Re: Hays Free Press request
I love this e-debate!
Thank you for your perspective and insight.
Here is a link to the article that came out today:
I can understand your initial reaction to these kids’ actions; however, it needs to be said that the great actuator of such actions is ignorance. To a large extent that ignorance is perpetuated in schools and the workplace when teachers, bureaucrats, journalists, and adults are unable to speak to the truth and discuss the issues that are important because they are often steeped in the bonds of political correctness and lack of knowledge themselves.
It’s not the least bit important how you "look to outsiders." What is important is how you learn to deal with the ignorance that is at the heart of what is going on. The adults have a great deal of learning to do before they can really begin to deal with what is happening. The flag is simply a straw dog that is used by those who know nothing of the real nature of the South.
As I mentioned, I have mailed you a copy to you of The UnCivil War – Shattering the Historical Myths. If you read it, you will begin to gain some understanding of how many of the myths were created and why they are perpetuated. Those who do not understand this war and what it was all about will never get a grasp of this nation and of the very problems you are having to deal with. HK understands.
For the school board to "examine this incident in the larger context of how the Rebel mascot and Dixie fight song may contribute to an undercurrent of racism at the school" is simply a politically correct and superficial way to deal with their own ignorance and will do nothing to provide any learning nor insights for anyone. Frankly, it is simply a shiver looking for a spine to run up.
The Tribune Papers
Mr. Owens – nice to hear from you.
As a reporter, I probably have a different set of questions. But as a mom, a community member, and a human, I cannot help but think what those two kids did to the teacher smacked of hatred.

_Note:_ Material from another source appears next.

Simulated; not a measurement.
{"formula": "FeTiNbO6", "space_group": "P4_2nm", "property": "band gap and magnetic moments under pressure", "method": {"name": "r²SCAN+U (U = 2.5 eV on Fe and 1.4 eV on Ti), from cells of slightly less and more volume with the shape and atoms relaxed, at 0 K", "program": "dft", "known_error": "In our tests of r²SCAN on nine mostly stiff crystals without moments, the gap's dE/d ln V was on average 1.0 eV from the measured one and its dE/dP 7 meV per GPa, though a soft crystal's error per GPa can be many times that, and those tests say nothing of a magnet's slopes."}, "notes": ["The remaining notes are on the crystal's structure and ground state.", "In our tests on oxides, the gap in r²SCAN with a U missed measured ones by 0.5 eV on average, and was about as often too wide as too narrow.", "r²SCAN+U can choose the wrong magnetic order, or give one to a crystal that really has none."], "caution": "Some of these results are doubtful; see the notes after them.", "structure": {"cell": {"a": 4.657, "c": 9.05}, "sites": [["Fe", "2a", 0, 0, 0], ["Ti", "2a", 0, 0, 0.3319], ["Nb", "2a", 0, 0, 0.6661], ["O", "4c", 0.1928, 0.1928, 0.4973], ["O", "4c", 0.1966, 0.1966, 0.1695], ["O", "4c", 0.2003, 0.2003, 0.8284]], "relaxed_in": "r²SCAN+U (U = 2.5 eV on Fe and 1.4 eV on Ti)", "starting_structure": "a calculated one from the Materials Project"}, "values": {"gap_slope_with_pressure_meV_per_GPa": null, "gap_slope_with_log_volume_eV": null, "least_direct_gap_slope_with_log_volume_eV": null, "log_moment_slope_with_log_volume": null, "hydrostatic_bulk_modulus_GPa": null}, "ground_state": {"method": "r²SCAN+U", "program": "dft", "energy_above_hull_meV_per_atom": 23, "band_gap_eV": 2.34, "magnetic_order": "antiferromagnetic"}, "notes_on_the_results": {"notes": ["The atoms move on by up to 0.13 Å once they are relaxed more tightly, even with no strain, so the numbers that follow may be far off, and don't count as results. With 2% less and more volume (steps of 0.02 in ln V), and the shape and atoms relaxed, in the same magnetic order, the pressure changes by +4.20 and −3.58 GPa, which is a bulk modulus of 194 GPa. Each 1% of volume changes a by 0.41% and c by 0.19%. The r²SCAN+U gap changes by +39 meV when squeezed and by −27 meV when stretched. Those make no single slope, as the bottom of the conduction bands moves to another k-point when squeezed. The squeezed side alone gives a dE/d ln V of −1.95 eV and the stretched side −1.36, and neither counts as a result. The least direct gap changes by +23 meV when squeezed and by −15 meV when stretched, so its dE/d ln V is −0.95 eV and its dE/dP is 4.9 meV per GPa. The integral of the spin density's size, which is 0.55 μB per atom, changes by −0.24% when squeezed and by +0.23% when stretched, so d ln m/d ln V is 0.12.", "Its elastic constants didn't settle whether the structure is mechanically stable, and these results are for it with its symmetry kept."]}, "run_times": {"this_property": ["r²SCAN+U relaxation in a fixed cell, 7 runs (36 atoms, 108 k-points, spin-polarised): from 95 s (4 steps) to 3.6 min (10 steps) on 16 vCPUs (AMD EPYC), summing to 20 min.", "r²SCAN+U single point with band energies, 3 runs (36 atoms, 108 k-points, spin-polarised): from 66 s (bands at 47 k-points) to 1.9 min (bands at 69 k-points) on 16 vCPUs (AMD EPYC), summing to 4.3 min.", "Together these used 6.4 vCPU-hours."]}}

Vandalism and destruction of property is one thing; writing the N word and other racist graffiti on the school’s only black teacher’s door goes beyond just a lack of good judgment or teenage immaturity.
And if the teacher’s version of the story has any merit, this was not the first time she experienced racially targeted activities and language at Hays High.
Regardless, it’s a divisive issue and the community seems to come down hard on one side or the other, either "it’s just school spirit and pride" or "it’s offensive and hurtful."
One of the most interesting comments I heard recently is that people who’ve lived in Hays for a long time don’t see how Confederate imagery makes us look to outsiders…like a bunch of racist haters.
Our school board is likely going to examine this incident in the larger context of how the Rebel mascot and Dixie fight song may contribute to an undercurrent of racism at the school.